As a longtime blues fan whose dad was from Chicago, I’ve written about the city’s urban electric blues scene as well as some of the greatest blues men and women who helped make the Windy City the epicenter of electric blues. 

A vocalist and guitarist who never “made it” in the commercial sense is often overlooked in the Chicago blues pantheon, but he is still considered one of the all-time greats. I’m talking about Mississippi-born Otis Rush, who joined the ancestors on Sept. 29, 2018.

Join me in remembering the man and his music on this anniversary of his passing on.

”Black Music Sunday” is a weekly series highlighting all things Black music, with over 230 stories covering performers, genres, history, and more, each featuring its own vibrant soundtrack. I hope you’ll find some familiar tunes and perhaps an introduction to something new.
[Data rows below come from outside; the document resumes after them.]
Simulation summary

[r²SCAN on r²SCAN+rVV10 geometries] OH-terminated amorphous Ta₂O₅ (4.7 OH nm⁻²), Ti atom (in C6H18N3Ti; bonded to 3 N, and to 3 O of the surface) of the adsorbed product of the step O-H* + Ti(NMe2)4 → O-Ti(NMe2)3* + HNMe2, coverage 0.79 × 10¹⁴ cm⁻² (remark: one small patch, and a learned potential made the glass; the surface is metastable, as it has a lower form; the product may have lower forms): Bader charge of Ti (ground state) = 2.13 e, Bader charge of Ti (with the core hole, counting its charge) = 1.86 e, adsorbate's gain of Bader electrons with the core hole (which overstates the charge transfer) = 0.29
[r²SCAN+rVV10] bare TiN(100), reaction RuCp2 → C10H9Ru* + H* (by C-H scission, with the H going to the surface's N; RuCp2 = bis(cyclopentadienyl)ruthenium) at a full inhibitor layer of butanal (bound by butanal → C4H7O* + ½ H2; 5.6 per nm²), less one molecule per cell,, 1.78 nm² cell (remark: not checked against measurements; a spectator ligand has slipped on or left its metal; an unconfirmed saddle): transition-state energy (relative to the separated reactants) = 2.81 eV, activation barrier (from the adsorbed state) = 3.46 eV, shift of the transition-state energy by the inhibitor (inhibited less uninhibited surface, each at its best site) = 2.58 eV
[detailed balance with unit sticking on rev-vdW-DF2] SiH₃I(ads) on the mixed Ni–Si termination of NiSi(010) (unit cell edges b < a < c) (remark: this method missed its lab check on binding energies; some starts fell apart, so it may be short-lived): log10 of the desorption rate constant in s⁻¹ (200 °C) = 4.6, log10 of the desorption rate constant in s⁻¹ (300 °C) = 6.7, log10 of the desorption rate constant in s⁻¹ (400 °C) = 8.2
[ωB97M-V//r²SCAN+rVV10] F-terminated β-Ga₂O₃(010) (11.6 F/nm²), ligand transfer F* + HBr → Br* + HF, which hands Br to a top Ga atom (originally bonded to 3 F and 2 O), surface area of 1.37 nm² per cell (remark: not checked against measurements; the surface is metastable, as it has a lower form): adsorption energy before reaction (negative if bound) = -0.66 eV, reaction energy (from the separated reactants to the separated products) = -0.58 eV, reaction energy (from the separated reactants to the adsorbed products, before desorption) = -1.52 eV, desorption energy of the gaseous product = 0.94 eV
[GGA-PBEsol] the asymmetric 52.2° grain boundary (3 -4 0)/(2 -11 10) (Σ75) in fcc Rh (remark: not checked against measurements): grain boundary energy = 1.69 J/m²
[r²SCAN on r²SCAN+rVV10 geometries] Pca2_1 ZrO₂ (001) slab in vacuum (4 cation layers), polar axis: c, cell area: 27 Å², H₂O uptake: 2 per face per cell, face labels: as-cut polarization (remark: not checked against measurements): energy of the crystal that it was cut from relative to the bulk monoclinic (P21/c) phase = 50.0 meV per cation
[CCSD(T)//ωB97X-D3(BJ)] gas-phase dissociative ionization e⁻ + GaMe2(NCO) → GaMe(NCO) + CH3⁺ + 2 e⁻ (remark: not checked against measurements): thermochemical threshold energy at 0 K = 13.07 eV
[r²SCAN+rVV10] cristobalite-like GeSe2 (I-42d), Cr on Ge's site: local moment on the Cr atom (charge -1, in its PAW sphere) = 2.73 μB, local moment on the Cr atom (charge -2, in its PAW sphere) = 3.25 μB
[transition-state theory on rev-vdW-DF2//r²SCAN+rVV10] otherwise H-covered 4H-SiC(0001), reaction H2(g) + Cl* → H* + HCl(g) (exchange with a surface group; the two bonds swap partners) at a surface Si atom, a neighbouring Si bears H, 0.98 nm² cell (remark: not checked against measurements): log10 of the rate of crossing the barrier in s⁻¹ (from the gas at 1 Torr, per free site, 1100 °C) = -5.0, log10 of the rate of crossing the barrier in s⁻¹ (from the gas at 1 Torr, per free site, 1350 °C) = -3.5, log10 of the rate of crossing the barrier in s⁻¹ (from the gas at 1 Torr, per free site, 1600 °C) = -2.4
[GGA-PBEsol] C49 HfSi₂ (Cmcm, orthorhombic) (remark: not checked against measurements): product ρλ of resistivity and mean free path (constant mean free path, along a) = 20.8 ×10⁻¹⁶ Ω m², product ρλ of resistivity and mean free path (constant mean free path, along b) = 39.9 ×10⁻¹⁶ Ω m², product ρλ of resistivity and mean free path (constant mean free path, along c) = 16.9 ×10⁻¹⁶ Ω m², product ρλ of resistivity and mean free path (constant mean free path, averaged over directions) = 22.7 ×10⁻¹⁶ Ω m²
[r²SCAN] amorphous Ga-Zn-O (Ga:Zn = 1:2) containing one interstitial O₂ molecule, charge -1, as a superoxide ion, with O bonded to Zn at 2.11 Å, Zn at 2.33 Å, and O bonded to Zn at 2.15 Å (remark: a learned potential made the glass): O-O bond length = 1.325 Å, highest harmonic wavenumber of the defect's atoms, with the host held = 1181 cm-1, mean Bader charge of that O = -0.39 e
[r²SCAN] C (Fd-3m), vacancy of C, net spin 1 μB at charge +1 and 0 μB at charge 0 (remark: the spin is unsure; may be a broken-symmetry spin state; such values missed their lab check): relaxation energy (charge +1, from the geometry of charge 0) = 0.10 eV, Huang Rhys factor (charge +1, from the geometry of charge 0) = 1.1, effective phonon energy (charge +1, along the +1/0 configuration coordinate) = 94 meV, relaxation energy (charge 0, from the geometry of charge +1) = 0.10 eV, Huang Rhys factor (charge 0, from the geometry of charge +1) = 1.0, effective phonon energy (charge 0, along the +1/0 configuration coordinate) = 95 meV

## Na<sub>2</sub>ThP<sub>2</sub> in P-3m1, uniaxial strain ∥ [0001]: +3%
GGA-PBEsol results
lowest optical phonon at the zone centre (negative if imaginary): 121.3 cm⁻¹
mean electronic relative permittivity: 9.762
long-wavelength refractive index (mean over directions): 3.124

## TiPd<sub>6</sub>In in P4/mmm
PET-OMat-S (machine-learned potential) results
shear modulus (Hill average): 59.86 GPa
Young's modulus (Hill average): 159.0 GPa
elastic constant C11: 208.7 GPa
elastic constant C12: 126.1 GPa
elastic constant C13: 129.6 GPa
elastic constant C33: 197.9 GPa

## BaTiNb<sub>2</sub>O<sub>8</sub> in P-3m1
r²SCAN results
formation energy: -3.05 eV per atom

## GaZn<sub>5</sub> in P-3m1, same cell size and shape as GaAl<sub>5</sub>
r²SCAN results
density of states within about 0.2 eV of the Fermi level: 0.298 states/eV per atom
Drude plasma energy (mean over directions): 11.11 eV
Drude plasma energy (in the basal plane): 11.12 eV
Drude plasma energy (along c): 11.10 eV
resistivity times mean free path, ρλ (mean over directions): 6.377 10⁻¹⁶ Ω m²
resistivity times mean free path, ρλ (in the basal plane): 6.320 10⁻¹⁶ Ω m²

## HfTa in Fd-3m, same cell size and shape as HfW
PET-OMAD-S (machine-learned potential) results
remark: without LO-TO splitting
highest zone-center phonon frequency: 167 cm⁻¹

## NaSbSe<sub>2</sub> in R-3m, -0.75% (11-20) biaxial strain
Hartree-Fock results
calculated smallest direct gap: 6.143 eV
observed: unstrained NaSbSe2 (Fm-3m): band gap = 1.3 eV (298 K, approximate)

## SrPdSb in P-6m2, +3% uniaxial strain along [1-100]
LDA+SOC results
density of states within about 0.2 eV of the Fermi level: 0.541 states/eV per atom
mean Fermi velocity: 5.482 10⁵ m/s

## BiCuHfS<sub>4</sub> in Imma
GGA-PBEsol results
formation energy: -0.86 eV per atom

## LuHAt<sub>2</sub> in P6<sub>3</sub>/mmc
r²SCAN+D3(BJ) results
lowest optical phonon at the zone centre (negative if imaginary): 11.02 cm⁻¹

## SrCaIr<sub>4</sub>Ge<sub>4</sub> in Cmmm, +1.5% (001) biaxial strain
PBEsol+SOC results
density of states within about 0.2 eV of the Fermi level: 0.281 states/eV per atom

## Co2AlGe in P4/mmm
HSE results
elastic constant C13: 123.9 GPa
elastic constant C33: 273.7 GPa
elastic constant C44: 92.35 GPa
largest spin moment on one atom: 1.000 μB
Poisson's ratio (Hill average): 0.288
longitudinal speed of sound in a polycrystal: 6.161 km/s

## chalcopyrite magnesium silicon nitride
AFQMC results
cohesive energy: 5.338 eV/atom

## Mg2PbGeP2As2 in C2
GGA-PBEsol results
remark: doubtful
mean electronic relative permittivity: 13.25
long-wavelength refractive index (mean over directions): 3.640

## Sr<sub>2</sub>PBr in I4<sub>1</sub>/amd
r²SCAN results
mean electron effective mass: 0.40 electron masses

## AuPt3 in I4/mmm
GGA-PBEsol results
density of states within about 0.2 eV of the Fermi level: 1.406 states/eV per atom
mean Fermi velocity: 3.194 10⁵ m/s
Drude plasma energy (mean over directions): 5.941 eV
Drude plasma energy (in the basal plane): 6.079 eV
Drude plasma energy (along c): 5.657 eV
resistivity times mean free path, ρλ (mean over directions): 6.429 10⁻¹⁶ Ω m²

## TiCuGa<sub>2</sub> in P4/mmm
GGA-PBEsol results
formation energy: -0.42 eV per atom

## NbTa in Cmmm
r²SCAN results
calculated band gap: 0.00 eV

## BiSbSTeSe in Cm, (100) plane strained biaxially by +2%, remaining dimensions unchanged
PET-OMat-S+D3(BJ) (machine-learned potential) results
lowest optical phonon at the zone centre (negative if imaginary): 37.30 cm⁻¹

## KInSe2 in P-3m1
vdW-DF3-opt1 results
elastic Debye temperature: 238.9 K

## MnCo<sub>2</sub>Pd in P4mm, 3 GPa
PET-OMat-S (machine-learned potential) results
lowest optical phonon at the zone centre (negative if imaginary): 115.0 cm⁻¹

## ZnCuSnSiAs<sub>4</sub> in I-4
PET-OMAD-S (machine-learned potential) results
shear modulus (Hill average): 24.57 GPa
Young's modulus (Hill average): 65.90 GPa
highest zone-centre vibration of the computed cell: 396.2 cm⁻¹
energy of mixing from Zn2SnSiAs4 and Cu2SnSiAs4 in the I-42m structure: 6.608 meV/atom
Poisson's ratio (Hill average): 0.341
longitudinal speed of sound in a polycrystal: 4.376 km/s

## Y<sub>3</sub>PdIn<sub>2</sub>Al<sub>3</sub> in P-62m
r²SCAN results
volume: 21.9 Å³ per atom

## In<sub>3</sub>GaN<sub>3</sub>Sb in Cm
GGA-PBEsol results
volume: 19.4 Å³ per atom

## zinc blende aluminum phosphide in F-43m, +3% (111) biaxial strain
HSE06+BSE results
refractive index at 589 nm with excitons: 3.193
observed: unstrained AlP (zincblende, F-43m): refractive index = 3 (at 500 nm)

## Y<sub>2</sub>MoO<sub>6</sub> in I-42m
TM results
remark: doubtful
hole mass (harmonic mean over directions): 2.279 m_e

## sodium manganese trichloride in R-3
HSE results
largest spin moment on one atom: 4.629 μB

## Mg<sub>2</sub>SnSiN<sub>4</sub> in I-42m
PBEsol+D3(BJ) results
hole mass (harmonic mean over directions): 1.345 m_e

## zirconium silicate in F-43m, same cell size and shape as TiSiO<sub>4</sub>
HSE results
calculated smallest direct gap: 6.548 eV

## CaZnCl<sub>4</sub> in I4<sub>1</sub>/a
HSE results
density: 2.872 g/cm³
mean distance to the nearest neighbour: 2.390 Å
lattice constant a: 6.378 Å
lattice constant c: 14.06 Å
mean distance from Ca to its 8 nearest neighbours: 2.918 Å

## Pb<sub>4</sub>SnTe<sub>5</sub> in R-3m, (0001) plane strained biaxially by -3%, remaining dimensions unchanged
GGA-PBEsol results
remark: doubtful: the gap is so narrow that the bands may be crossed or inverted
calculated band gap: 0.06 eV
observed: Pb0.8Sn0.2Te (alloy, Fm-3m): band gap = 0.21 eV (300 K, p-type, near-surface region, from extrapolation of capacitance curve, electrolyte capacitance-voltage)

## KCuSe in P-6m2
vdW-DF results
calculated smallest direct gap: 0.359 eV

## NiPdAu<sub>2</sub>Sn<sub>8</sub> in I4/mmm
r²SCAN results
density: 8.953 g/cm³
mean distance to the nearest neighbour: 2.767 Å
lattice constant a: 6.499 Å
lattice constant c: 13.25 Å
mean distance from Pd to its 8 nearest neighbours: 2.830 Å
mean distance from Ni to its 8 nearest neighbours: 2.734 Å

Though many Rush obituaries mention where he was born, they jump quickly to his musical start in Chicago. I think it is important to talk about his life before Chitown, because his beginnings shaped the sound of his blues.

Details of his start in life are inscribed on a historical trail marker at his birthplace outside of Philadelphia, Mississippi, in Neshoba County.

Otis Rush rose from the poverty of a Mississippi sharecropper’s life to international fame as one of the most passionate singers and brilliant guitarists in the blues world. Rush, the sixth of seven children, was born in 1935, according to family sources, although biographies often give his birth date as 1934. His mother, Julia Campbell Boyd, ended up raising her family alone on farms in Neshoba and Kemper counties. During the throes of the Great Depression in a segregated society, although times were hard, with the children often missing school to work in the cotton fields, Julia Boyd did own a wind-up Victrola record player. Rush heard blues records at home and on jukeboxes in Philadelphia when his mother would bring him to town. He began playing harmonica, and also sang in a church choir.

When his oldest brother, Leroy Boyd, was away from home, Otis started secretly playing Leroy’s guitar. With no musical training, he devised his own unorthodox method, playing left-handed with the guitar upside down. Rush’s distinctive style was rooted in his self-taught technique and his ability to transform sounds he heard into notes on his guitar. One sound he recalled from his childhood was Leroy’s whistling.

As a young teen, Rush was already married, sharecropping cotton and corn on a five-acre plot. On Otis Lewis’s farm, Rush heard guitarist Vaughan Adams, a friend of his mother’s, but there were few other blues musicians around Philadelphia. Rush only became inspired to be a professional musician after visiting his sister in Chicago. She took him to a Muddy Waters performance, and, as Rush recalled, “I flipped out, man. I said, ‘Damn. This is for me.’”

Talking Guitar magazine published a long interview with Rush in which he described his life while growing up. It was titledOtis Rush: ‘This Is My Life Story’”:

Was there a lot of racism?

Yeah, a lot of that too. I’ve had to go around the back to restaurants. When white people are having dinner, I must wait till they get through eating. After they eat, then we could eat. I’m not kidding. The rest rooms, they had signs up there – “White” and “Colored.” You know I’m telling the truth. It was all over. You’d go to a restaurant, even on the highway, and it’d say, “Colored, go around the back.” When we wanted some food, we can’t order from the front. But I don’t want to get into that. Like I say, it’s been a hell of an experience.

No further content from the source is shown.